Exercise 7.4.6

Here we denote the degree of ${\varphi }_1$ and ${\varphi }_2$ by $a$ and $b$ respectively.

1.

By Theorem 7.23(b) we know the dimension of $K_{{\varphi }_1}$ and $K_{{\varphi }_2}$ are $a$ and $b$ respectly. Pick a nonzero element $v_1$ in $K_{{\varphi }_1}$. The $T$-annihilator of $v_1$ divides ${\varphi }_1$. Hence the $T$-annihilator of $v_1$ is ${\varphi }_1$. Find the nonzero vector $v_2$ in $K_{{\varphi }_2}$ similarly such that the $T$-annihilator of $v_2$ is ${\varphi }_2$. Thus ${\beta }_{v_1}\cup {\beta }_{v_2}$ is a basis of $V$ by Theorem 7.19 and the fact that $|{\beta }_{v_1}\cup {\beta }_{v_2}|=a+b=n$.

2.

Pick $v_3=v_1+v_2$, where $v_1$ and $v_2$ are the two vectors given in the previous question.

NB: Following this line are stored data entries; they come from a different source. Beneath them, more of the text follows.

Surrogate-model predictions

Task: estimate the ML-estimated r²SCAN+rVV10 result for a Bi(01-15)/NiF2(100) junction (remark: this method failed a lab check: work of separation).
Answer: work of separation (WoS) 0.4 J m⁻²

Task: estimate the ML-estimated r²SCAN+rVV10 result for P63/mmc Be(0001) on Imma Zn2SnO4(011) [spinel (111)] (remark: this method failed a lab check: work of separation).
Answer: work of separation (WoS) 3.1 J m⁻²

Q: What does ML-estimated r²SCAN+rVV10 give for a Sb2Te(0001)/Mg4Nb2O9(0001) junction (remark: this method failed a lab check: work of separation)?
A: The work of separation (WoS) is 0.4 J m⁻².

Task: estimate the ML-estimated r²SCAN+rVV10 result for Pm-3m RuAl(100) on Pnnm OsP2(010) (remark: this method failed a lab check: work of separation).
Answer: work of separation (WoS) 4.7 J m⁻²

Task: estimate the ML-estimated r²SCAN+rVV10 result for a Mo2N(001)/TaB(001) junction.
Answer: work of separation (WoS) 4.4 J m⁻²

Task: estimate the ML-estimated r²SCAN+rVV10 result for a CoSn(20-21)/ScB2(0001) junction.
Answer: work of separation (WoS) 3.5 J m⁻²

Q: What does ML-estimated r²SCAN+rVV10 give for Ru(0001) on PdSi(111) (MnP structure) (remark: this method has passed no lab check, and failed one on pairs that react)?
A: The interfacial cleavage energy is 3.7 J m⁻².

Task: estimate the ML-estimated r²SCAN+rVV10 result for a ScPt3(100)/ZrRu(111) junction.
Answer: work of separation (WoS) 4.3 J m⁻²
Rough figures, taken from calculations and perturbed at random

Within approximate HSE06, a nearest-neighbor pair of Nb substituting for Hf and Al in place of one Hf atom in monoclinic HfO2 is found to have a 0/-1 charge-state transition energy above the VBM of 4.46 eV.
An interstitial O atom directly beside La substituting for Al in α-Al2O3 was studied in approximate HSE06, where its ε(+2/+1) referenced to the valence band edge equals 0.16 eV.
Rough figures, taken from calculations and perturbed at random

approximate hybrid DFT (HSE06) predicts that the V$_\text{La}$–H$_\text{i}$ complex in rhombohedral perovskite LaAlO$_3$ has a binding energy of the complex (V$_\text{La}$′′′ + H$_\text{i}^{•}$ ⇌ (V$_\text{La}$-H$_\text{i}$)′′, energy released on pairing) of 2.09 eV.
Estimates for ideal, clean interfaces

According to ML-estimated r2SCAN+rVV10, the hexagonal Er(0001)/tetragonal IrO₂(101) interface has a separation work of 5.8 J/m².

Since ${\varphi }_1(T)(v_2)\ne 0$ and ${\varphi }_2(T)(v_1)\ne 0$ by Theorem 7.18. The $T$-annihilator of $v_3$ cannot be ${\varphi }_1$ and ${\varphi }_2$. So the final possibility of the $T$-annihilator is ${\varphi }_1{\varphi }_2$.

3.

The first one has two blocks but the second one has only one block.